The IBRC has launched a major offensive threatening hundreds of member brokers who have failed to re-register with the council with expulsion.

This would make it more difficult for them to join the GISC and they would lose some of the member benefits such as grandfathering rights.

Last week, IBRC chairman Alan Gavaghan took the step of using a GISC roadshow in London to appeal to member brokers to get their houses in order.

The IBRC, which regulates around 2,300 firms of insurance brokers, is concerned that "several hundred" members have not submitted their audited accounts and/or professional indemnity certificates for inspection.

Around 100 are close to triggering the formal discipline mechanism and ultimately being struck off the IBRC register of brokers.

According to Gavaghan, there is a perception in some quarters that the IBRC is no longer relevant because of the advent of the GISC.

Speaking in front of almost 1,000 industry professionals, he warned: "You will be disciplined and will then face difficulties joining the GISC."

He said brokers were failing to understand that while joining IBRC was voluntary, leaving it again was not. In order to quit the IBRC it was essential to have their accounts signed off as being in "good order".

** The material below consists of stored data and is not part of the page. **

Estimates, from a fitted model

# ML-estimated highest phonon frequency [wavenumbers]; ML-estimated T_m [K]; ML-estimated Young's modulus [GPa]
Rb1.85K0.15ReF6: 624, 850, 33.4
Ta3SeBr7: 301, 1034, 42.4
Cs2NiO2: 653, 1043, 25.4
LuSbO4: 781, 2040, 185
CaIn4Pd5: 203, 1436, 88
Lu0.6Pr0.4VO4: 906, 1970, 129
As0.02Sb0.98: 157, 796, 59
HfAgC2: 1003, 2009, 200
ScErO3: 663, 2398, 230
Cs2BI6: 499, 612, 10.5
TlPd2O2: 568, 1173, 65
Ca0.9Tb0.1B6 (No. 221): 1309, 2603, 209
Na3TaO8: 879, 999, 56
Ge0.88Al0.12: 354, 795, 96
Zr3SnO8 (No. 137): 712, 2227, 169
Li2MnH9: 2025, 521, 51
Sr2CoSO6: 1053, 1496, 107
SrFe2CoO5: 713, 1627, 149
AlSb0.98Bi0.02: 330, 1243, 75
PbCu(OH)4·H2O (No. 2): 3414, 705, 45.7
Fe3Ge2S6: 422, 1223, 75
Na2PtI6: 191, 666, 15.5
TaAsO4 (No. 62): 969, 1308, 110
O4S4F3: 1072, 277, 18.0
Estimates, from a fitted model

For each compound: ML-estimated Debye temperature [kelvins]; ML-estimated enthalpy of formation [eV per atom]; ML-estimated thermal conductivity [W/(m K)]; ML-estimated bulk modulus B [GPa]
YbCr0.9Se0.1Sb3 | 210, -0.53, 2.36, 70
orthorhombic CoAuIn (space group No. 62) | 220, -0.05, 13.8, 131
BaCaGe | 220, -0.65, 1.07, 32.3
CaPd2Sn2 | 210, -0.76, 26.3, 83
Li3Cd2SbO6 | 420, -1.8, 2.66, 102
Gd6TeO12 | 410, -3.4, 2.28, 154
Ti0.1W0.9B4.2 | 790, -0.26, 42.4, 276
B2S2Ir | 390, -0.47, 17.7, 145
CrAs0.63Sb0.37 | 360, -0.19, 8.4, 98
NdIr | 180, -0.61, 22.9, 108
TaRuAu | 290, -0.26, 22.2, 229
Co0.9Ni0.1 | 450, -0.02, 92, 182
Ba0.85Mg0.15Ag2SnSe4 | 160, -0.79, 0.441, 35.1
B10Ca6O21 | 550, -3.0, 5.9, 88
Zr2.4Hf0.6Co | 260, -0.28, 3.27, 105
CsCSAs | 130, -0.33, 1.20, 12.8
CaPt2Ge2 | 200, -0.79, 19.5, 120
Mg3BeFe8O16 | 620, -2.1, 7.6, 177
LaLiIn2 | 220, -0.51, 20.2, 48.6
NbTaSeF | 230, -1.4, 5.2, 91
Li0.95Te0.05 | 300, -0.19, 43.3, 13.8
Ti3.75N0.25Ir2O | 380, -1.4, 3.21, 259
cubic TiZnAs2Pt2 (space group No. 216) | 250, -0.67, 2.48, 142
tetragonal Mn1.62Fe1.08Ga (space group No. 139) | 370, -0.16, 7.2, 108
Ni0.2Au0.8 | 190, 0.03, 101, 172
ScVCuO | 420, -1.5, 7.3, 144
Tb3ReS7 | 290, -1.7, 1.44, 82
Be12C | 1200, -0.04, 68, 125
Zn1.92Sb0.08Pd | 300, -0.48, 37.2, 126
Cu2.87Ag0.13SbSe4 | 230, -0.22, 2.11, 62
ScRu2Ge2 | 340, -0.65, 10.8, 161
monoclinic S6Sb5Se (space group No. 12) | 210, -0.28, 1.03, 29.1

Properties predicted by machine learning for known or invented materials

Calculations on BiAl0.75Sc0.25O3/BiAlO3 on SrTiO3(001) with an ML model of a dielectric-dependent hybrid with spin–orbit coupling (remark: this method failed a lab check) yield a valence band offset of BiAl<sub>0.75</sub>Sc<sub>0.25</sub>O<sub>3</sub> with respect to BiAlO<sub>3</sub> of 0.13 eV.
With an ML model of a dielectric-dependent hybrid with spin–orbit coupling, we obtain for NaTaO3/CaZr0.75Ti0.25O3 on KNbO3(001) (remark: this method failed a lab check) a valence band offset of NaTaO<sub>3</sub> with respect to CaZr<sub>0.75</sub>Ti<sub>0.25</sub>O<sub>3</sub> of 0.20 eV.
Calculations on the interface of BaSnO<sub>3</sub> with CaSnO<sub>3</sub> on a (001) BaSnO<sub>3</sub> substrate with an ML model of a dielectric-dependent hybrid with spin–orbit coupling (remark: this method failed a lab check) yield a valence band offset of BaSnO<sub>3</sub> with respect to CaSnO<sub>3</sub> of 0.14 eV.
With an ML model of a dielectric-dependent hybrid with spin–orbit coupling, we obtain for the interface of SrHfO<sub>3</sub> with LaAl<sub>x</sub>Lu<sub>1−x</sub>O<sub>3</sub> (x = 0.75) on a (001) NdScO<sub>3</sub> substrate (remark: this method failed a lab check) a valence band offset of SrHfO<sub>3</sub> with respect to LaAl<sub>0.75</sub>Lu<sub>0.25</sub>O<sub>3</sub> of -0.69 eV.
Calculations on CaZr0.75Sn0.25O3/K0.5Na0.5Ta0.5Nb0.5O3 on PbZr0.25Sn0.75O3(001) with an ML model of a dielectric-dependent hybrid with spin–orbit coupling (remark: this method failed a lab check) yield a valence band offset of CaZr<sub>0.75</sub>Sn<sub>0.25</sub>O<sub>3</sub> with respect to K<sub>0.5</sub>Na<sub>0.5</sub>Ta<sub>0.5</sub>Nb<sub>0.5</sub>O<sub>3</sub> of -0.65 eV.
Calculations on the interface of BaZr<sub>x</sub>Sn<sub>1−x</sub>O<sub>3</sub> (x = 0.5) with PbSnO<sub>3</sub> on a (001) BaSn<sub>0.5</sub>Ti<sub>0.5</sub>O<sub>3</sub> substrate with an ML model of a dielectric-dependent hybrid with spin–orbit coupling (remark: this method failed a lab check) yield a valence band offset of BaZr<sub>0.5</sub>Sn<sub>0.5</sub>O<sub>3</sub> with respect to PbSnO<sub>3</sub> of -0.94 eV.
With an ML model of a dielectric-dependent hybrid with spin–orbit coupling, we obtain for the interface of Sr<sub>0.5</sub>Pb<sub>0.5</sub>Hf<sub>0.75</sub>Ge<sub>0.25</sub>O<sub>3</sub> with PbZrO<sub>3</sub> on a (001) Sr<sub>0.5</sub>Pb<sub>0.5</sub>Hf<sub>0.75</sub>Ge<sub>0.25</sub>O<sub>3</sub> substrate (remark: this method failed a lab check) a valence band offset of Sr<sub>0.5</sub>Pb<sub>0.5</sub>Hf<sub>0.75</sub>Ge<sub>0.25</sub>O<sub>3</sub> with respect to PbZrO<sub>3</sub> of -0.13 eV.
Calculations on the interface of β-(Al<sub>x</sub>In<sub>1−x</sub>)<sub>2</sub>O<sub>3</sub> (x = 0.75) with β-Sc<sub>2</sub>O<sub>3</sub> on a (010) β-Al<sub>0.5</sub>In<sub>0.25</sub>Ga<sub>1.25</sub>O<sub>3</sub> substrate with an ML model of a dielectric-dependent hybrid with spin–orbit coupling (remark: this method failed a lab check) yield a valence band offset of β-Al<sub>1.5</sub>In<sub>0.5</sub>O<sub>3</sub> with respect to β-Sc<sub>2</sub>O<sub>3</sub> of -0.35 eV.
Calculations on Sr0.5Pb0.5Hf0.75Ge0.25O3/LaScO3 on Sr0.5Pb0.5Hf0.75Ge0.25O3(001) with an ML model of a dielectric-dependent hybrid with spin–orbit coupling (remark: this method failed a lab check) yield a valence band offset of Sr<sub>0.5</sub>Pb<sub>0.5</sub>Hf<sub>0.75</sub>Ge<sub>0.25</sub>O<sub>3</sub> with respect to LaScO<sub>3</sub> of 0.71 eV.
Calculations on β-AlGaO3/β-Al0.25In0.25Ga1.5O3 on β-AlGaO3(−201) with an ML model of a dielectric-dependent hybrid with spin–orbit coupling (remark: this method failed a lab check) yield a valence band offset of β-AlGaO<sub>3</sub> with respect to β-Al<sub>0.25</sub>In<sub>0.25</sub>Ga<sub>1.5</sub>O<sub>3</sub> of -0.39 eV.
With an ML model of a dielectric-dependent hybrid with spin–orbit coupling, we obtain for the interface of β-AlGaO<sub>3</sub> with β-Al<sub>0.75</sub>In<sub>0.5</sub>Ga<sub>0.75</sub>O<sub>3</sub> on a (001) β-Al<sub>1.25</sub>Ga<sub>0.75</sub>O<sub>3</sub> substrate (remark: this method failed a lab check) a valence band offset of β-AlGaO<sub>3</sub> with respect to β-Al<sub>0.75</sub>In<sub>0.5</sub>Ga<sub>0.75</sub>O<sub>3</sub> of -0.36 eV.
With an ML model of a dielectric-dependent hybrid with spin–orbit coupling, we obtain for the interface of Y<sub>x</sub>Bi<sub>1−x</sub>ScO<sub>3</sub> (x = 0.5) with BaTiO<sub>3</sub> on a (001) SrHfO<sub>3</sub> substrate (remark: this method failed a lab check) a valence band offset of Y<sub>0.5</sub>Bi<sub>0.5</sub>ScO<sub>3</sub> with respect to BaTiO<sub>3</sub> of 0.43 eV.
With an ML model of a dielectric-dependent hybrid with spin–orbit coupling, we obtain for the interface of SrZr<sub>x</sub>Sn<sub>1−x</sub>O<sub>3</sub> (x = 0.5) with SrZr<sub>x</sub>Sn<sub>1−x</sub>O<sub>3</sub> (x = 0.25) on a (001) SrTiO<sub>3</sub> substrate (remark: this method failed a lab check) a valence band offset of SrZr<sub>0.5</sub>Sn<sub>0.5</sub>O<sub>3</sub> with respect to SrZr<sub>0.25</sub>Sn<sub>0.75</sub>O<sub>3</sub> of 0.03 eV.
With an ML model of a dielectric-dependent hybrid with spin–orbit coupling, we obtain for β-Al0.75Ga1.25O3/β-Al0.75In0.25GaO3 on β-AlIn0.25Ga0.75O3(001) (remark: this method failed a lab check) a valence band offset of β-Al<sub>0.75</sub>Ga<sub>1.25</sub>O<sub>3</sub> with respect to β-Al<sub>0.75</sub>In<sub>0.25</sub>GaO<sub>3</sub> of -0.03 eV.
Calculations on the interface of β-Al<sub>1.25</sub>In<sub>0.25</sub>Ga<sub>0.5</sub>O<sub>3</sub> with β-(Al<sub>x</sub>In<sub>1−x</sub>)<sub>2</sub>O<sub>3</sub> (x = 0.75) on a (010) β-Al<sub>0.75</sub>In<sub>0.25</sub>GaO<sub>3</sub> substrate with an ML model of a dielectric-dependent hybrid with spin–orbit coupling (remark: this method failed a lab check) yield a valence band offset of β-Al<sub>1.25</sub>In<sub>0.25</sub>Ga<sub>0.5</sub>O<sub>3</sub> with respect to β-Al<sub>1.5</sub>In<sub>0.5</sub>O<sub>3</sub> of 0.10 eV.
With an ML model of a dielectric-dependent hybrid with spin–orbit coupling, we obtain for the interface of SrSnO<sub>3</sub> with La<sub>x</sub>Y<sub>1−x</sub>ScO<sub>3</sub> (x = 0.5) on a (001) SrTiO<sub>3</sub> substrate (remark: this method failed a lab check) a valence band offset of SrSnO<sub>3</sub> with respect to La<sub>0.5</sub>Y<sub>0.5</sub>ScO<sub>3</sub> of -0.86 eV.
1. Ra7SrTi8O24 (I4mm), (100) surface: ML-DFT (r2SCAN) surface energy σ 1.09 J m-2
2. RuZn3/O-terminated diamond(111): ML-DFT (r2SCAN) energy per unit interface area -2.81 J m-2
3. non-crystalline Si0.83Ta0.17O2.085: an ML model of a learned potential density 3.02 g/cm³
4. Zr(BH4)4 (P-43m): ML-r2SCAN+rVV10 (remark: without LO-TO splitting) maximum zone-center phonon frequency (no LO-TO splitting) 2702 1/cm
5. Y2Rh2O (P4/mmm): ML-r2SCAN+rVV10 modulus of rigidity (G) 47.9 GPa
6. BaHo2NiO5 (Immm): ML-r2SCAN+U, with HSE06's ε∞ total (electronic + ionic) dielectric constant 21.8
7. Sr2C(10-12) (P-3m1, no. 164): ML-r2SCAN+D4 WF 2.52 eV
8. Pnma PtSi(100) on Pmc21 ScAlN2(100) [wurtzite (11-20)]: ML-r2SCAN+rVV10 (remark: this method failed a lab check) work of separation 2.64 J m-2
9. CaGeSe2 (P-4n2), (102) surface: ML-r2SCAN+D4 surface energy σ 0.42 J m-2
10. Rh3Sn15Ni2 (P-1, no. 2): ML-hybrid DFT (HSE06) predicted E_g 0.00 eV
11. Ag4B2Te4MoO16(001) (C2/c, no. 15): ML-r2SCAN+U ionization energy 5.70 eV
12. Sr3GeO (Pm-3m), (100) surface: ML-DFT (r2SCAN) surface energy σ 0.76 J m-2
13. InIr2Sm2(211) (P4/mbm, no. 127): ML-DFT (r2SCAN) surface energy σ 1.14 J m-2
14. Sn (Fd-3m), dilute S solute: ML-DFT (r2SCAN) solution energy relative to the elemental solute 0.26 eV
15. thortveitite-type Sc2Si2O7(110)–CuZn(110) interface: ML-r2SCAN+rVV10 with HSE06 band edges electron barrier height 1.94 eV
16. AuMgCa(001) (C2/m, no. 12): ML-DFT (r2SCAN) ΔE_H* (r2SCAN) -0.39 eV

Compound & Space group & Theory & VLT (10 nm film) [%] \\
\hline
TmAsSe & P-3m1 & ML-r²SCAN & 47.3 \\
Sn7SrY2 & No. 65 & ML-r²SCAN & 21.8 \\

# Learned estimates of DFT results for possibly hypothetical materials (not simulated directly)

With ML-r²SCAN+rVV10, we obtain for melt-quenched amorphous ZnMgOx (Zn:Mg = 65:35) (remark: a learned potential made the glass) a per-atom formation energy of -2.0 eV per atom.
With ML-r2SCAN, we obtain for Pt3Cr2Al (space group P4/mmm) a G of 104 GPa.
Calculations on AlSb/Cd0.5Mg0.5Se0.6875Te0.3125 on InP(110) with ML-HSE06+SOC (remark: this method failed a lab check) yield a conduction-band offset (Cd0.5Mg0.5Se0.6875Te0.3125 minus AlSb) of -0.3 eV.
Calculations on the R-3m NaScO2(10-14)/P6_3/mmc molybdenum ditelluride (0001) interface with ML-r²SCAN+rVV10 with HSE06 band edges yield a valence-band offset (NaScO2 minus MoTe2) of -1.0 eV.
Calculations on a (21-1)-oriented surface of Nd2YScO6 (space group P2_1/c) with ML-r2SCAN (remark: 4f levels left out) yield an ionization energy of 5.8 eV.
With ML-r2SCAN, we obtain for a (101)-oriented surface of BaDyCo2O5 (space group P4/mmm) a vacuum work function of 3.4 eV.
With ML-r²SCAN+rVV10, we obtain for P4/nmm LaOBr(001) on Fm-3m Cu(100), fit 4 (remark: this method failed a lab check) a work of separation of 0.6 J/m2.
Calculations on amorphous C68Ti17Si8La7 oxide with ML-r²SCAN+rVV10 (remark: a learned potential made the glass) yield a per-atom formation energy of -2.5 eV per atom.
Calculations on 4H-SiC covered by Sr0.6La0.4O0.87N0.22 with ML-r²SCAN with hybrid band edges (remark: a learned potential made the glass; this method failed a lab check) yield a conduction band offset (CBO, Sr0.6La0.4O0.87N0.22 relative to 4H-SiC) of -0.7 eV.
With ML-r²SCAN with HSE06 band edges, we obtain for Si-site B (BSi) in SiP2O7 (space group P6_3/m) (remark: further charges may be stable) an acceptor ionization energy (0/-1) of 2.3 eV.
Calculations on Na2LaNpO6 (space group Pc) (temperature: 300) with ML-r2SCAN yield an isotopically pure average lattice thermal conductivity at 300 K (r2SCAN, BTE) of 1.4 W/(m K).
Calculations on AlPdPt2 (space group I4/mmm) with ML-r2SCAN yield an estimated VBM–CBM gap of 0.0 eV.
With ML-r²SCAN+D3, we obtain for amorphous Ge9Sb15Ga6Se70 (remark: a learned potential made the glass) a ΔE_form of -0.2 eV per atom.
Calculations on Zr4PtZn (space group P-3m1) with ML-r2SCAN yield a B0 of 118 GPa.
With ML-r2SCAN, we obtain for a (101)-oriented surface of BaMg4GeSi2 (space group P4/mmm) a surface energy of 0.8 J/m2.
With ML-r2SCAN, we obtain for a film of Mo3Ge on zinc telluride (001) an interfacial energy per unit area (γ_int) of 1.6 J/m2.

Crystal, Space group, System, Method, Surface energy [J/m2]
Sc3Ti5ZnIn3Ag2, P4/mmm, (111) surface, ML-r²SCAN, 1.53
BaFe8As4, No. 6, (010) face, ML-r2SCAN+rVV10, 1.12
CrMnTe4, No. 12, (100) face, ML-r²SCAN, 0.17
SnCuP2, No. 2, (011) face, ML-r2SCAN+rVV10, 0.76
ZnAu2O4, No. 141, (310) face, ML-r²SCAN, 0.85
Zr2MoCN, No. 51, (001) face, ML-r²SCAN, 1.50
Rh2Zn2Si, No. 63, (041) face, ML-r²SCAN, 1.46
GaTi2VO8, No. 51, (100) face, ML-r2SCAN+rVV10, 0.86
Cs2Ba2Ge3H8S2, No. 139, (101) face, ML-r²SCAN, 0.22
La5Si3N, No. 140, (101) face, ML-r²SCAN, 0.86
AuAs15B8P8, No. 5, (001) face, ML-r²SCAN, 0.73
Ti3PuZn, I4mm, (105) surface, ML-r²SCAN, 1.66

Crystal	Theory	Remark	Result
non-crystalline La2O3–Al2O3–MgO (55.7 mol% La2O3, 18.3 mol% Al2O3, 26.1 mol% MgO)	ML-r2SCAN	a learned potential made the glass	formation energy -3.33 eV/atom
non-crystalline Ta2O5–Al2O3–ZrO2 (60.6 mol% Ta2O5, 22.9 mol% Al2O3, 16.5 mol% ZrO2)	ML-r2SCAN+rVV10	a learned potential made the glass	formation energy -3.11 eV/atom
Ni3B/CdZnTe2(110)	ML-r2SCAN with HSE06 band edges	this method failed a lab check	electron barrier 0.50 eV
non-crystalline Ga62Se38 (at.%)	an ML model of a learned potential	-	density 4.68 g/cm³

Approximate values from a learned model for known or invented materials (not first-principles results)

## orthorhombic Pb2Li2O5 [#44], (010) facet
ML-DFT (r2SCAN) results
E_vac − E_VBM: 6.71 eV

# Approximate values from a learned model for known or invented materials (not first-principles results)

[ML-r²SCAN with HSE06 band edges] CdCu₂S₃SeSn in Cm, Ag_Cd, at the allowed chemical potentials that minimize its formation energy (remark: further charges may be stable): energy of defect formation with the Fermi level at the gap centre = 0.40 eV
[ML-r²SCAN+rVV10] HgMg₂Te₃ in Cc, (010)-oriented surface, from the bulk band edges: ionization potential (IP) = 5.84 eV
[ML-HSE06] Ga₂InLi₃O₆ in P-1: predicted electronic band gap = 4.42 eV
[ML-r²SCAN] Al₂O₃/La₂O₃-doped SrO glass (13.9 mol% Al₂O₃ and 7.3 mol% La₂O₃) (remark: a learned potential made the glass): per-atom formation energy = -3.06 eV/atom
[ML-r²SCAN] Au₂CrMn in I-4m2: predicted electronic band gap = 0.00 eV
[ML-r²SCAN on a learned potential's paths] Tl2S in R3m, S migration by the interstitial mechanism, path: the easiest: diffusion barrier = 0.46 eV
[ML-r²SCAN] orthorhombic NiO₄Pr₂ in Cmce, Pr–Ni antisite pair, charge: 0: antisite pair formation energy (nearby sites) = 4.04 eV
[ML-r²SCAN] IrO₆RhSr in I4₁/amd: incompressibility = 103 GPa
[ML-r²SCAN] W in I-43m, dilute limit of Al doping: enthalpy of solution from the pure element = 0.06 eV
[ML-r²SCAN] Ti3Pd5 on BP(110): interfacial energy γ = 1.10 J m⁻²
[ML-r²SCAN] Ru₇Si₄ in R-3m: incompressibility = 266 GPa
[ML-r²SCAN+rVV10] Na (110)/TiO2-terminated SrTiO₃ (001) (cubic perovskite type) stack (remark: this method failed a lab check): W_sep = 1.30 J m⁻²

A (2 1 2)-oriented surface of C15H11N3O6 (space group P-1, No. 2) was studied in ML-r2SCAN+U, where its height of occupied surface states above the valence-band maximum (VBM) equals 0.18 eV.
A (1 1 0)-oriented surface of scandium titanium vanadium oxide (ScTiVO4) (space group P4122, No. 91) was studied in ML-r2SCAN+U, where its height of occupied surface states above the valence-band maximum (VBM) equals 0.19 eV.
Within ML-r2SCAN+U, the (01-15) surface of SrNi2(AsO4)2 (space group R-3) is found to have a height of occupied surface states above the valence-band maximum (VBM) of 0.29 eV.
Within ML-r²SCAN, a (0 2 1)-oriented surface of Ba2MoO3F4 (space group Cc, No. 9) is found to have a height of occupied surface states above the valence-band maximum (VBM) of 0.45 eV.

"The Insurance Brokers Registration Act is the law. It is being enforced by the IBRC and will continue to be until it is repealed," he said. "Brokers who are not in good order with the IBRC will find it difficult to get the benefits of GISC such as grandfathering."

He referred to a provision in the consultation document which states: "All persons who are in good standing with the IBRC registered brokers on the date upon which the Insurance Brokers Registration Act is repealed should be eligible for exemption from the qualification requirements specified by the GISC." The IBRC said it had received a number of letters from brokers in recent weeks, the substance of which has been seen by Insurance Times, saying they are no longer interested in being a member.

"We are writing to enquire as to why I should commit my company to further expense in respect of a Act which is due to be repealed and for an Act which will clearly have no benefit to me," wrote one broker. "I feel that this exercise is purely cosmetic and a total waste of time," wrote another.

A third, who subsequently submitted his fee, said he had "no need of the large technical audits that have been carried out at massive expense for no seeming advantage other than to maintain my firm's registration for the whole of the last 16 years."

But Gavaghan said that while Parliament signalled that it would repeal the Insurance Brokers Registration Act in July 1998, the reality was some way off. The organisation would continue until the GISC was properly established as a replacement organisation possibly next year. A firm date for the repeal of the IBRC has still to be announced.

Gavaghan is also anxious to avoid a bureaucratic nightmare at the IBRC where it would be faced with dozens of disciplinary hearings every month.